= Required action =
Check each statement below against the text on openavmkit.data functions. For each one, answer yes if it agrees with the text or no if it does not, and quote the words of the text that decide it.
1. The get_report_locations() function returns its locations as a dictionary.
2. The mask_test value is a Boolean mask for the testing set.
3. The write_gpkg() function writes data to a CSV file.

= Given text =
────

Get the training and testing masks for the sales DataFrame.
from openavmkit.data import get_train_test_masks

mask_train, mask_test = get_train_test_masks(df, settings)
df_in
pd.DataFrame
required
Input DataFrame containing sales data
settings
dict
required
Settings dictionary
mask_train
pd.Series
Boolean mask for training set
mask_test
pd.Series
Boolean mask for testing set

Field Classification Functions

get_field_classifications()

Retrieve a mapping of field names to their classifications (land, improvement, or other) and types.
from openavmkit.data import get_field_classifications

field_map = get_field_classifications(settings)
settings
dict
required
Settings dictionary
field_map
dict
Dictionary mapping field names to type and class

get_important_field()

Retrieve the important field name for a given field alias from settings.
from openavmkit.data import get_important_field

field_name = get_important_field(settings, "deed_id", df)
settings
dict
required
Settings dictionary
field_name
str
required
Identifier for the field
df
pd.DataFrame
default:"None"
Optional DataFrame to check field existence
field_name
str | None
The mapped field name if found, else None

get_report_locations()

Retrieve report location fields from settings.
from openavmkit.data import get_report_locations

locations = get_report_locations(settings, df)
settings
dict
required
Settings dictionary
df
pd.DataFrame
default:"None"
Optional DataFrame to filter available locations
locations
list[str]
List of report location field names

Output Functions

write_parquet()

Write data to a parquet file.
from openavmkit.data import write_parquet

write_parquet(df, "out/data.parquet")
df
pd.DataFrame
required
Data to be written
path
str
required
File path for saving the parquet

write_gpkg()

Write data to a GeoPackage file.
from openavmkit.data import write_gpkg

write_gpkg(gdf, "out/data.gpkg")
df
gpd.GeoDataFrame
required
Data to be written
path
str
required
File path for saving the GeoPackage

write_zipped_shapefile()

Write data to a zipped shapefile.
from openavmkit.data import write_zipped_shapefile

write_zipped_shapefile(gdf, "out/data.shp.zip")
df
gpd.GeoDataFrame
required
Data to be written
path
str
required
File path for saving the zipped shapefile

write_csv()

Write data to a CSV file.
from openavmkit.data import write_csv

write_csv(df, "out/data.csv")
df
pd.DataFrame
required
Data to be written
path
str
required
File path for saving the CSV

────

= Records =
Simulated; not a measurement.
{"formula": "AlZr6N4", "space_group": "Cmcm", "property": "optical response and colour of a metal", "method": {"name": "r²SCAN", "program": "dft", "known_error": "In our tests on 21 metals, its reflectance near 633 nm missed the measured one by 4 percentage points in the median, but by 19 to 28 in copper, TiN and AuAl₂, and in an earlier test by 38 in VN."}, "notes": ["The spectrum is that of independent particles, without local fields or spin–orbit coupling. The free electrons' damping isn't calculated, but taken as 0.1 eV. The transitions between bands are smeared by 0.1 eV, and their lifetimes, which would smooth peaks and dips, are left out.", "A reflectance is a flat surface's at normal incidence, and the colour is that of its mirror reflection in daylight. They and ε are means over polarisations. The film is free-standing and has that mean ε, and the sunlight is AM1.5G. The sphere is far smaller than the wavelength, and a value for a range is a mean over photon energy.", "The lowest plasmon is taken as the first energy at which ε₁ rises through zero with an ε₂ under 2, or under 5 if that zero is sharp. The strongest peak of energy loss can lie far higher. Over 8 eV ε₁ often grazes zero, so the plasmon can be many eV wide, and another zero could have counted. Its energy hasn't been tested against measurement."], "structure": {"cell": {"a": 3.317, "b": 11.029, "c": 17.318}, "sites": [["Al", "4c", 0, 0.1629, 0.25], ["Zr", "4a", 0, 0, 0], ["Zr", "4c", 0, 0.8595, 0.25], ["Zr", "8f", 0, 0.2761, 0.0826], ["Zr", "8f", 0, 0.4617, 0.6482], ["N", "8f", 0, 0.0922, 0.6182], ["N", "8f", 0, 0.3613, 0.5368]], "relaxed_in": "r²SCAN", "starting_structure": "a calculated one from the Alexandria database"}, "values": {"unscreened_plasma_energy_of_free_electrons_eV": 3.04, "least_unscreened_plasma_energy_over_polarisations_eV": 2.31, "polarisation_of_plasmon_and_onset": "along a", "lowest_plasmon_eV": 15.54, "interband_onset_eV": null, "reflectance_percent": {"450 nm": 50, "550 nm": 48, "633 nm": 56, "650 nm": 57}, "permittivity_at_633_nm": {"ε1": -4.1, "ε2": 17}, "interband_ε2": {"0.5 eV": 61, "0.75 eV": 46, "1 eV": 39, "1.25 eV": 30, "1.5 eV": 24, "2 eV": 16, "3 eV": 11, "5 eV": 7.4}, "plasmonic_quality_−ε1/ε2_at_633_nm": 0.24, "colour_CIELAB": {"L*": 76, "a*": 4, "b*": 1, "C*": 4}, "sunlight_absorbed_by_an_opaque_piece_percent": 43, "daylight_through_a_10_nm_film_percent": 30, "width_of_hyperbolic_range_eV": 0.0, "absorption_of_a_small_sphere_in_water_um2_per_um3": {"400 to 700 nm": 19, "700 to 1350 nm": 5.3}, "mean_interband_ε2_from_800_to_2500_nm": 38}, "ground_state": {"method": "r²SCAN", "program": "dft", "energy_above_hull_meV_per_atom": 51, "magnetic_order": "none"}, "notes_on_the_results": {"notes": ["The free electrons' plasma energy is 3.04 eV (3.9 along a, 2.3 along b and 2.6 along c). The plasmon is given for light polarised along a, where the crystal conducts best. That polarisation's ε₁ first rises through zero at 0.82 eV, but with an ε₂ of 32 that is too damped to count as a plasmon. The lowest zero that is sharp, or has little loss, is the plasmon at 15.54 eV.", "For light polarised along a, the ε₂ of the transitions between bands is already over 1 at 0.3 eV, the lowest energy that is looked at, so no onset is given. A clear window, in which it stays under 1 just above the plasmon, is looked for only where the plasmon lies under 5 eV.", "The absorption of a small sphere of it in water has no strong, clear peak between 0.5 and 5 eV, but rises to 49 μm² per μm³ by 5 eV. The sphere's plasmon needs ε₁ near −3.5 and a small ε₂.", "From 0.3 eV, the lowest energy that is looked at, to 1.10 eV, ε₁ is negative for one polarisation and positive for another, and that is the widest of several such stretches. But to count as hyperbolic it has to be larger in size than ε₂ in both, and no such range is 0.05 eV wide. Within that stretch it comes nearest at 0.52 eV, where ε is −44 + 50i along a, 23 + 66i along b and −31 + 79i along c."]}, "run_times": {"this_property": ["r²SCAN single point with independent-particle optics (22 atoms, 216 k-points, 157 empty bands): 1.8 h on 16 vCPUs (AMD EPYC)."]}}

────

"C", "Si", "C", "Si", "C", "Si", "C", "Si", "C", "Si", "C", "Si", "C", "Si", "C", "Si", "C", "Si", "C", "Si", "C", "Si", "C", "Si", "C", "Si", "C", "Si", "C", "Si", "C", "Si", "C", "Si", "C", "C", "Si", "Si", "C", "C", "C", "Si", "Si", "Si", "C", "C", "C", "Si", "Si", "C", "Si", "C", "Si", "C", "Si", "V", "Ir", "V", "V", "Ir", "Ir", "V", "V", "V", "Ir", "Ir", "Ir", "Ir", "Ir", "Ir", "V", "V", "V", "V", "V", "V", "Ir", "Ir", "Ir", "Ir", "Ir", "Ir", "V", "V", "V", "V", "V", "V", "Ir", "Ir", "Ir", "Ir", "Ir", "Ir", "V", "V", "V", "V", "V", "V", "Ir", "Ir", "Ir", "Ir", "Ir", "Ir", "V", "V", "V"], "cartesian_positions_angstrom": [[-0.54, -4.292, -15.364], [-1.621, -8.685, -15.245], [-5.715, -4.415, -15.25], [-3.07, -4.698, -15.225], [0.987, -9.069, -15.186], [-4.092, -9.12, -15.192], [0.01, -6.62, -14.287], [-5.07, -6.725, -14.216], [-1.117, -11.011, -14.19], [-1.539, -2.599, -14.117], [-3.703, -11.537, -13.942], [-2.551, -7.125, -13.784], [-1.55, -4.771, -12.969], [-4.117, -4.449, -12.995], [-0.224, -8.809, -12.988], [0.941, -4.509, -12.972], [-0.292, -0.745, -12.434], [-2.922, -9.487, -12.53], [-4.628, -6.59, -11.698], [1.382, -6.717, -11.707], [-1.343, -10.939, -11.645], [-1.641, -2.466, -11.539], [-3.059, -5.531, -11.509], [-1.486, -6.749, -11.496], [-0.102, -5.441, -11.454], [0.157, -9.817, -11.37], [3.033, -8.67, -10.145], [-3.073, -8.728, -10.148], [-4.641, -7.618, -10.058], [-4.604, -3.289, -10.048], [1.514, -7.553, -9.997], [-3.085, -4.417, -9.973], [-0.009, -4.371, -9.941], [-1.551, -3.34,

────

= Response area =
1. No: "List of report location field names"
2. Yes: "Boolean mask for testing set"
3. No: "Write data to a GeoPackage file."